Sarah Beale

Mothering 4 wildlings, born fully into themselves, has been the greatest challenge and biggest blessing of Sarah’s life. As a worldschooling, unschooling mum, life presents no end of opportunities to explore her own triggers, growth and healing. 

Of course she had a plan, even before her children came along.  Well behaved children who fit in with her life and certainly didn’t eat spaghetti on the couch or paint the walls. An alternative plan was afoot and instead of the compliant, non-questioning children Sarah imagined she’d be gifted with, four loud, determined, fiercely curious and free thinking individuals moved into her home. She realised she had to find a different way to parent them.

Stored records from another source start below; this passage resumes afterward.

compound; case; functional; remark; result
a-InGaO (In:Ga = 1:1); "In atom (bonded to 4 O; to 5 O without the defect; 2.25 Å from the defect) at an O vacancy holding two H (charge +2; as one H on metal and a hydroxyl; the missing O was bonded to 2 In and 1 Ga; nearest metals Ga at 1.9 Å, In at 2.3 Å, In at 2.3 Å, Ga at 3.6 Å and In at 3.7 Å)"; LAK on r2SCAN geometries; "such values missed their lab check, which had only other elements; a learned potential made the glass"; quadrupole coupling C_Q of ¹¹⁵In -236 MHz
amorphous In-Ga oxide (In:Ga = 1:2); In atom (bonded to 5 O at 2.09 to 2.18 Å), defect-free, quenched sample 1; DFT (r2SCAN); "such values missed their lab check, which had only other elements; a learned potential made the glass"; "quadrupole coupling C_Q of ¹¹⁵In 211 MHz; field-gradient asymmetry η 0.86"
reduced-density amorphous InGaZnO4 (ρ = 5.24 g cm⁻³); In atom (bonded to 5 O at 2.07 to 2.18 Å), quenched sample no. 6, free of defects; HSE06 on r2SCAN geometries; "such values missed their lab check, which had only other elements; a learned potential made the glass"; quadrupole coupling C_Q of ¹¹⁵In 283 MHz
a-InGaO (In:Ga = 2:1); "In atom (bonded to 5 O; 2.75 Å from the defect) at interstitial H (charge -1; as a hydroxyl; nearest metals Ga at 2.4 Å, In at 2.7 Å, In at 2.8 Å, In at 2.8 Å and In at 3.2 Å)"; DFT (r2SCAN); "such values missed their lab check, which had only other elements; a learned potential made the glass; it may ionize in a larger cell; metals trap two of the electrons, and in HSE06 such forms are almost never as stable as charge +1"; "quadrupole coupling C_Q of ¹¹⁵In 139 MHz; field-gradient asymmetry η 0.44"
amorphous In-Ga-Zn oxide (In:Ga:Zn = 2:2:1); In atom (bonded to 6 O at 2.09 to 2.27 Å), defect-free, quenched sample 5; HSE06 on r2SCAN geometries; "such values missed their lab check, which had only other elements; a learned potential made the glass"; quadrupole coupling C_Q of ¹¹⁵In 166 MHz
amorphous In-Ga oxide (In:Ga = 3:1); In atom (bonded to 5 O at 2.09 to 2.20 Å), defect-free, quenched sample 3; DFT (r2SCAN); "such values missed their lab check, which had only other elements; a learned potential made the glass; the sign means little, as η is near 1"; "quadrupole coupling C_Q of ¹¹⁵In 101 MHz; field-gradient asymmetry η 0.95"
amorphous 5:1:6 indium-gallium-zinc oxide; In atom (bonded to 6 O at 2.06 to 2.28 Å), quenched sample no. 1, free of defects; DFT (r2SCAN); "such values missed their lab check, which had only other elements; a learned potential made the glass"; "quadrupole coupling C_Q of ¹¹⁵In 176 MHz; field-gradient asymmetry η 0.88"
amorphous 1:4:1 indium-gallium-zinc oxide; "In atom (bonded to 5 O; 4.00 Å from the defect) at an O vacancy (charge 0; the missing O was bonded to 3 Ga; nearest metals Ga at 1.4 Å, Ga at 1.6 Å, Ga at 2.1 Å, Ga at 2.8 Å and Ga at 3.4 Å)"; LAK on r2SCAN geometries; "such values missed their lab check, which had only other elements; a learned potential made the glass"; quadrupole coupling C_Q of ¹¹⁵In -274 MHz
a-InZnO (In:Zn = 1:1); In atom (bonded to 5 O at 2.04 to 2.28 Å), quenched sample no. 3, free of defects; HSE06 on r2SCAN geometries; "such values missed their lab check, which had only other elements; a learned potential made the glass"; quadrupole coupling C_Q of ¹¹⁵In -406 MHz
amorphous 4:2:3 indium-gallium-zinc oxide; "In atom (bonded to 5 O; 3.73 Å from the defect) at interstitial H (charge -1; as a hydroxyl; nearest metals In at 2.6 Å, In at 2.7 Å, In at 2.8 Å, In at 2.8 Å and Zn at 3.1 Å)"; LAK on r2SCAN geometries; "such values missed their lab check, which had only other elements; a learned potential made the glass; it may ionize in a larger cell; metals trap two of the electrons, and in HSE06 such forms are almost never as stable as charge +1; includes a lasting rearrangement of the glass"; quadrupole coupling C_Q of ¹¹⁵In -108 MHz
amorphous In2O3; "In atom (bonded to 5 O; 2.75 Å from the defect) at interstitial H (charge +1; as a hydroxyl; nearest metals In at 2.7 Å, In at 2.8 Å, In at 3.1 Å, In at 3.2 Å and In at 3.2 Å)"; DFT (r2SCAN); "such values missed their lab check, which had only other elements; a learned potential made the glass; includes a lasting rearrangement of the glass"; "quadrupole coupling C_Q of ¹¹⁵In -208 MHz; field-gradient asymmetry η 0.30"
amorphous In-Ga-Zn oxide (In:Ga:Zn = 3:1:1); "In atom (bonded to 5 O; 3.89 Å from the defect) at an O vacancy (charge 0; the missing O was bonded to 2 In and 1 Ga; nearest metals Ga at 1.6 Å, In at 1.9 Å, In at 2.6 Å, In at 3.5 Å and In at 3.7 Å)"; LAK on r2SCAN geometries; "such values missed their lab check, which had only other elements; a learned potential made the glass; it may ionize in a larger cell"; quadrupole coupling C_Q of ¹¹⁵In 135 MHz
amorphous 3:1:2 indium-gallium-zinc oxide; "In atom (bonded to 5 O; 2.89 Å from the defect) at interstitial H (charge -1; as a hydroxyl; nearest metals Zn at 2.4 Å, Zn at 2.4 Å, Zn at 2.5 Å, In at 2.8 Å and In at 2.9 Å)"; LAK on r2SCAN geometries; "such values missed their lab check, which had only other elements; a learned potential made the glass; metals trap two of the electrons, and in HSE06 such forms are almost never as stable as charge +1"; quadrupole coupling C_Q of ¹¹⁵In -264 MHz
a-InZnO (In:Zn = 2:1); "In atom (bonded to 5 O and 1 H; to 6 O without the defect; 2.13 Å from the defect) at an O vacancy holding one H (charge +1; as H on metal; the missing O was bonded to 3 In and 1 Zn; nearest metals Zn at 1.8 Å, In at 2.1 Å, In at 2.3 Å, In at 2.6 Å and In at 3.4 Å)"; LAK on r2SCAN geometries; "such values missed their lab check, which had only other elements; a learned potential made the glass"; quadrupole coupling C_Q of ¹¹⁵In 280 MHz
amorphous 5:1:3 indium-gallium-zinc oxide; In atom (bonded to 6 O at 2.04 to 2.49 Å), quenched sample no. 2, free of defects; r2SCAN with semicore states; "such values missed their lab check, which had only other elements; a learned potential made the glass"; quadrupole coupling C_Q of ¹¹⁵In 312 MHz
amorphous 1:3:2 indium-gallium-zinc oxide; In atom (bonded to 5 O at 2.09 to 2.18 Å), quenched sample no. 4, free of defects; DFT (r2SCAN); "such values missed their lab check, which had only other elements; a learned potential made the glass"; "quadrupole coupling C_Q of ¹¹⁵In -231 MHz; field-gradient asymmetry η 0.35"
a-InZnO (In:Zn = 5:1); "In atom (bonded to 6 O; to 5 O without the defect; 2.63 Å from the defect) at interstitial H (charge -1; as a hydroxyl; nearest metals In at 2.4 Å, In at 2.6 Å, In at 2.6 Å, In at 2.9 Å and In at 3.0 Å)"; LAK on r2SCAN geometries; "such values missed their lab check, which had only other elements; a learned potential made the glass; it may ionize in a larger cell; metals trap two of the electrons, and in HSE06 such forms are almost never as stable as charge +1; includes a lasting rearrangement of the glass"; quadrupole coupling C_Q of ¹¹⁵In 105 MHz
amorphous 4:1:1 indium-gallium-zinc oxide; "In atom (bonded to 6 O; 3.42 Å from the defect) at an O vacancy (charge +2; the missing O was bonded to 2 In and 2 Zn; nearest metals In at 2.0 Å, Zn at 2.4 Å, In at 2.7 Å, Zn at 2.8 Å and In at 3.4 Å)"; HSE06 on r2SCAN geometries; "such values missed their lab check, which had only other elements; a learned potential made the glass; includes a lasting rearrangement of the glass"; quadrupole coupling C_Q of ¹¹⁵In 220 MHz
amorphous 1:1:4 indium-gallium-zinc oxide; "In atom (bonded to 5 O; 3.77 Å from the defect) at an O vacancy (charge +2; the missing O was bonded to 1 In, 1 Ga and 1 Zn; nearest metals Ga at 1.9 Å, In at 2.1 Å, Zn at 2.3 Å, Zn at 3.2 Å and Zn at 3.3 Å)"; DFT (r2SCAN); "such values missed their lab check, which had only other elements; a learned potential made the glass; includes a lasting rearrangement of the glass"; "quadrupole coupling C_Q of ¹¹⁵In 199 MHz; field-gradient asymmetry η 0.41"
amorphous 10:1:1 indium-gallium-zinc oxide; "In atom (bonded to 5 O; 3.79 Å from the defect) at an O vacancy (charge +2; the missing O was bonded to 4 In; nearest metals In at 2.1 Å, In at 2.3 Å, In at 2.7 Å, In at 2.9 Å and In at 3.2 Å)"; DFT (r2SCAN); "such values missed their lab check, which had only other elements; a learned potential made the glass"; "quadrupole coupling C_Q of ¹¹⁵In 316 MHz; field-gradient asymmetry η 0.07"
amorphous 2:1:1 indium-gallium-zinc oxide; "In atom (bonded to 6 O; 3.97 Å from the defect) at an O vacancy (charge +2; the missing O was bonded to 2 Ga and 1 Zn; nearest metals Zn at 2.0 Å, Ga at 2.2 Å, Ga at 2.3 Å, Ga at 2.5 Å and Ga at 3.3 Å)"; DFT (r2SCAN); "such values missed their lab check, which had only other elements; a learned potential made the glass"; "quadrupole coupling C_Q of ¹¹⁵In 206 MHz; field-gradient asymmetry η 0.84"
amorphous In-Ga-Zn oxide (In:Ga:Zn = 2:1:3); In atom (bonded to 5 O at 2.11 to 2.21 Å), defect-free, quenched sample 2; r2SCAN with semicore states; "such values missed their lab check, which had only other elements; a learned potential made the glass"; quadrupole coupling C_Q of ¹¹⁵In -126 MHz
amorphous 2:3:1 indium-gallium-zinc oxide; "In atom (neighbours O at 2.07, 2.08, 2.11, 2.20, 2.27 and 2.35 Å; nearest metal In at 3.03 Å; 3.05 Å from the defect) at interstitial H (charge +1; as a hydroxyl; nearest metals In at 2.7 Å, In at 2.8 Å, In at 2.9 Å, In at 2.9 Å and In at 3.0 Å)"; LAK on r2SCAN geometries; "such values missed their lab check, which had only other elements; a learned potential made the glass"; "quadrupole coupling C_Q of ¹¹⁵In 190 MHz; field-gradient asymmetry η 0.36"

It was a book written by the truly radical Alfie Kohn, Unconditional Parenting, that opened her heart to something more than naughty steps and consequences, although as her only child was less than one on first reading, much of it didn’t make sense.  And, annoyingly, there was no ‘how to’ included.  But a seed was planted. 

As her family grew and her children grew….more wilful and verbal, the frustrations of raising kids in an attachment style but not seeing the immediate results of what she perceived to be connected and attached children (ie compliance…..) Sarah started to accidentally follow the cues her kids were giving her via the disruptions and triggers. Those uncomfortable feelings experienced when her youngest child started dropping the F bomb at three years old, with surprising effect and impact; the way she wanted to scream when her oldest blatantly said ‘no’ to, well almost everything; the visceral reaction to her boys squabbling and fighting, surely must be leading her somewhere. 

They were.  They were causing her to question almost everything she thought she knew about being a parent.

Only a terrible mother would ‘allow’ her child to use that language.

Good children don’t fight.

Or how about this one – saying ‘no’ to an adult is disrespectful. 

The triggers came thick and fast and Sarah saw that the only way through was to question her strongly held views about not only how children should be, but the very essence of the parent/child relationship.

If only a terrible mother would allow her child to swear and cuss, was she in fact a terrible mother? If only bad children fought, were her children actually bad? Was her 6 year old disrespectful for constantly questioning EVERYTHNG?  That didn’t seem right.

And so this feeling of disquiet led Sarah to  question many things about what it means to parent children, what it means to BE a parent and to unlearn many of the common wisdoms about relationships within families.

Parenting by consent and in partnership with her children is messy. Dropping agenda means a pretty constant dance to ensure that everyone is heard. But dancing can be so joyful. And liberating.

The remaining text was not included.